## TEXT UNDER STUDY
====================
FIG. 4 is an enlarged side view of the sheet feeding device 30. FIG. 5 is a top view of the sheet feeding device 30 illustrated in FIG. 4. A partial cross-sectional view “a” in FIG. 4 is a cross-sectional view taken along line A-A in FIG. 5.

The sheet feeding device 30 includes the sheet feeding roller 32 and the separation roller 34. A pickup arm 38 one end of which is supported by a sheet feeding roller shaft 36 being a rotary shaft of the sheet feeding roller 32 which rotates about the sheet feeding roller shaft 36 is also provided. On the other end of the pickup arm 38, a pickup roller shaft 42 is arranged, and the pickup roller 40 is rotatably supported with respect to the pickup roller shaft 42.
====================
## TASK TO COMPLETE
From the text on the sheet feeding device, list every item that carries a reference numeral, including the device itself, and put the numeral after each name. Leave out the figure numbers and sort the list by numeral, lowest first.

## SUPPLIED DATA
====================
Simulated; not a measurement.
{"formula": "MgAgIn", "space_group": "I4mm", "property": "plasma frequency and Fermi velocity", "method": {"name": "r²SCAN", "program": "The DFT code and BoltzTraP2 26.3.1", "known_error": "In our tests on 28 metals, its plasma frequencies missed the measured ones by 13% in the median and were mostly too high, most of all in the magnets Fe and FeSn, at 1.7 and 2.6 times the measured."}, "notes": ["BoltzTraP2 interpolated the bands from 1881 irreducible k-points. The sums over the Fermi surface are at 300 K, without spin–orbit coupling. The plasma frequency is Drude's, unscreened. All electrons are taken to have one mean free path λ, which isn't calculated. Correlations that make electrons heavier are left out."], "values": {"plasma_frequency_eV": 7.02, "rms_fermi_velocity_1e5_m_per_s": 12.5, "resistivity_times_mean_free_path_1e-16_ohm_m2": 13.4, "lowest_plasma_frequency_eV": 3.42, "highest_plasma_frequency_eV": 8.25, "resistivity_times_mean_free_path_along_best_axis_1e-16_ohm_m2": 9.91, "resistivity_times_mean_free_path_along_worst_axis_1e-16_ohm_m2": 44.0}, "structure": {"cell": {"a": 3.691, "c": 8.909}, "sites": [["Mg", "2a", 0, 0, 0], ["Ag", "2a", 0, 0, 0.3412], ["In", "2a", 0, 0, 0.6743]], "relaxed_in": "r²SCAN", "starting_structure": "a calculated one from the Alexandria database"}, "ground_state": {"method": "r²SCAN", "program": "dft", "energy_above_hull_meV_per_atom": 44, "magnetic_order": "none"}, "notes_on_the_results": {"notes": ["The plasma frequency is 8.25 eV in the ab plane and 3.42 along c, with a root mean square of 7.02. On their own k-mesh, these sums have 0.25 states per eV and atom at the Fermi level.", "The resistivity times λ is 9.91 × 10⁻¹⁶ Ω m² in the ab plane and 44.0 along c, with a harmonic mean of 13.4.", "The remaining notes are on the crystal's structure and ground state.", "The crystal lies 44 meV per atom above another structure of this formula, one from Alexandria in space group P-62m."]}, "run_times": {"this_property": ["r²SCAN single point with band energies, 6 runs (3 atoms, 864 k-points): from 11 s (bands at 117 k-points) to 26 s (bands at 320 k-points) on 4 vCPUs (Intel Xeon), summing to 2.0 min.", "r²SCAN single point with band energies (3 atoms, 864 k-points, bands at 1,881 k-points): 37 s on 16 vCPUs (Intel Xeon).", "BoltzTraP2, band interpolation and Boltzmann transport, 4 runs (3 atoms, 5 bands): from 6 s (330 irreducible k-points) to 22 s (1,881 irreducible k-points) on 4 vCPUs (Intel Xeon), summing to 47 s.", "Together these used 21 vCPU-minutes."]}}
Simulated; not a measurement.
{"formula": "Tl2InP2S7", "space_group": "C2/m", "property": "relaxed structure and formation energy", "method": {"name": "r²SCAN+rVV10", "program": "our DFT code"}, "notes": ["A learned potential took the relaxation's first steps, and DFT finished it. No distortion of lower symmetry was looked for, except any that an order of spins or orbitals brings, so the crystal may be unstable against one.", "The values with spin–orbit coupling rest on a further run, with no atom moved. All the others leave it out. In our tests on six compounds, our DFT code and VASP differed by 0.01 eV per atom on average in the coupling's effect on the formation energy.", "The hull is built from a list of measured and predicted phases of these elements, in the same method. Most of those were relaxed by a learned potential and then loosely by DFT, which in a few left the potential's cell as it was.", "Without spin–orbit coupling, which lowers free atoms of Tl, Pb, Bi and Po, the cohesive energy is too high.", "A label such as P1 counts that element's sites, in the structure's order.", "Our list of phases has no other structure of this formula, so none was compared.", "The gap in r²SCAN+rVV10 is typically 20 to 30% too narrow, by our tests."], "structure": {"cell": {"a": 13.88, "b": 10.687, "c": 8.488, "beta": 109.22}, "sites": [["Tl", "8j", 0.1705, 0.2023, 0.643], ["In", "4g", 0, 0.3106, 0], ["P", "4i", 0.0645, 0, 0.9444], ["P", "4i", 0.3937, 0, 0.6742], ["S", "4i", 0.0064, 0, 0.6958], ["S", "4i", 0.2753, 0, 0.4628], ["S", "4i", 0.3554, 0, 0.8944], ["S", "8j", 0.0216, 0.3391, 0.3074], ["S", "8j", 0.1492, 0.1553, 0.0415]], "relaxed_in": "r²SCAN+rVV10", "before_relaxation": {"source": "a guess, made by putting other elements into another crystal's structure, and relaxing or resizing it with learned potentials", "space_group": "C2/m", "cell": {"a": 14.348, "b": 10.703, "c": 8.611, "beta": 108.95}, "sites": [["Tl", "8j", 0.1693, 0.2112, 0.6581], ["In", "4g", 0, 0.3123, 0], ["P", "4i", 0.0612, 0, 0.9402], ["P", "4i", 0.3882, 0, 0.6831], ["S", "4i", 0.0048, 0, 0.6968], ["S", "4i", 0.2677, 0, 0.4852], ["S", "4i", 0.3597, 0, 0.9076], ["S", "8j", 0.0318, 0.339, 0.3093], ["S", "8j", 0.1433, 0.1553, 0.0338]]}}, "values": {"formation_energy_eV_per_atom": -0.513, "energy_above_hull_meV_per_atom": 0, "cohesive_energy_eV_per_atom": 3.51, "band_gap_eV": 2.07, "gap_is_direct": false, "least_direct_gap_eV": 2.15, "density_g_per_cm3": 4.53, "volume_Å3_per_atom": 24.77, "magnetic_order": "none", "formation_energy_with_spin_orbit_eV_per_atom": -0.485, "band_gap_with_spin_orbit_eV": 2.04, "least_direct_gap_with_spin_orbit_eV": 2.12, "dimensions_of_bonding": 3, "is_polar": false, "nearest_neighbours_Å": {"P–S": 2.0, "In–S": 2.54, "Tl–S": 3.19}, "neighbours": {"Tl": "9 S at 3.19 to 3.78 Å [1 more S at 4.18 Å]", "In": "6 S (2 at 2.54, 2 at 2.59 and 2 at 2.78 Å) [InS₆ octahedron, angles 76 to 100°]", "P1": "3 S (1 at 2.00 and 2 at 2.04 Å) and 1 P at 2.28 Å", "P2": "4 S (1 at 2.00, 2 at 2.06 and 1 at 2.10 Å)", "S1": "1 P at 2.00 Å and 4 Tl (2 at 3.28 and 2 at 3.78 Å)", "S2": "1 P at 2.00 Å and 4 Tl (2 at 3.26 and 2 at 3.46 Å)", "S3": "1 P at 2.10 Å, 2 In at 2.78 Å and 2 Tl at 3.49 Å", "S4 and S5": "1 P at 2.04 to 2.06 Å, 1 In at 2.54 to 2.59 Å (P–S–In 93 to 98°) and 2 Tl at 3.19 to 3.53 Å"}, "shortest_distances_of_other_pairs_Å": {"Tl–P": 3.72, "Tl–Tl": 3.92}, "lowest_mixture_of_other_formulas": [{"formula": "TlInP2S6", "space_group": "P-1", "share_of_atoms": 0.417, "formation_energy_eV_per_atom": -0.507, "structure_is_from": "OQMD"}, {"formula": "Tl2P2S6", "space_group": "Immm", "share_of_atoms": 0.312, "formation_energy_eV_per_atom": -0.418, "structure_is_from": "the Materials Project"}, {"formula": "Tl3PS4", "space_group": "Pnma", "share_of_atoms": 0.167, "formation_energy_eV_per_atom": -0.512, "structure_is_from": "the Materials Project"}, {"formula": "In2S3", "space_group": "I4_1/amd", "share_of_atoms": 0.104, "formation_energy_eV_per_atom": -0.772, "structure_is_from": "the Materials Project"}], "energy_above_that_mixture_meV_per_atom": -5}, "notes_on_the_results": {"notes": ["Through its 9 S, Tl shares faces with 2 Tl, edges with 3 Tl, 2 In and 3 P, and corners with 3 Tl, 2 In and 3 P. Through its 6 S, In shares edges with 4 Tl, 1 In and 2 P, and corners with 4 Tl and 2 P. Through its 3 S, P1 shares edges with 2 Tl, and corners with 4 Tl and 2 In. Through its 4 S, P2 shares edges with 4 Tl and 2 In, and corners with 2 Tl.", "The formation energy is relative to hcp Tl, fcc In, black P (measured enthalpies usually start from red P or else from white P, which lies higher) and orthorhombic S₈.", "No moments survive from a start with parallel spins.", "The band gap is indirect, from a point near k = (0.87, 0, −0.41) to a point near k = (0.49, 0, 0.09). The least direct gap lies at a point near k = (0.67, 0, 0.07). Here k is in the reciprocal axes of the conventional cell."], "on_the_method": {"known_error": "On compounds with a large volume per atom in our tests, it missed measured formation enthalpies by 0.06 eV per atom and volumes by 1.7% on average. Its competing phases and elements may have used any of our builds. Put on one zero, their energies agreed within 0.13 meV per atom in nine of ten, but about one magnetic run in fifty ended in another state."}}, "run_times": {"relaxation_and_ground_state": ["The learned potential PET-MAD, first guess at the structure, which DFT may not use (24 atoms): 13 s on 4 vCPUs (AMD EPYC).", "Our DFT code, r²SCAN+rVV10 single point (24 atoms, 18 k-points, spin-polarised): 7 s on 16 vCPUs (AMD EPYC).", "Our DFT code, r²SCAN+rVV10 single point (24 atoms, 12 k-points): 15 s on 4 vCPUs (Intel Xeon).", "Our DFT code, r²SCAN+rVV10 relaxation, 2 runs (24 atoms): 8 s (75 k-points, 2 steps) and 12 s (18 k-points, 8 steps) on 16 vCPUs (AMD EPYC).", "Our DFT code, r²SCAN+rVV10 single point with band energies, 3 runs (24 atoms, 18 k-points): from 12 s (bands at 41 k-points) to 21 s (bands at 70 k-points) on 16 vCPUs (AMD EPYC), summing to 45 s.", "Our DFT code, r²SCAN+rVV10+SOC single point with band energies (24 atoms, 12 k-points, bands at 11 k-points): 13 s on 16 vCPUs (AMD EPYC).", "Together these used 25 vCPU-minutes."]}}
====================
## RESPONSE AREA
- sheet feeding device 30
- sheet feeding roller 32
- separation roller 34
- sheet feeding roller shaft 36
- pickup arm 38
- pickup roller 40
- pickup roller shaft 42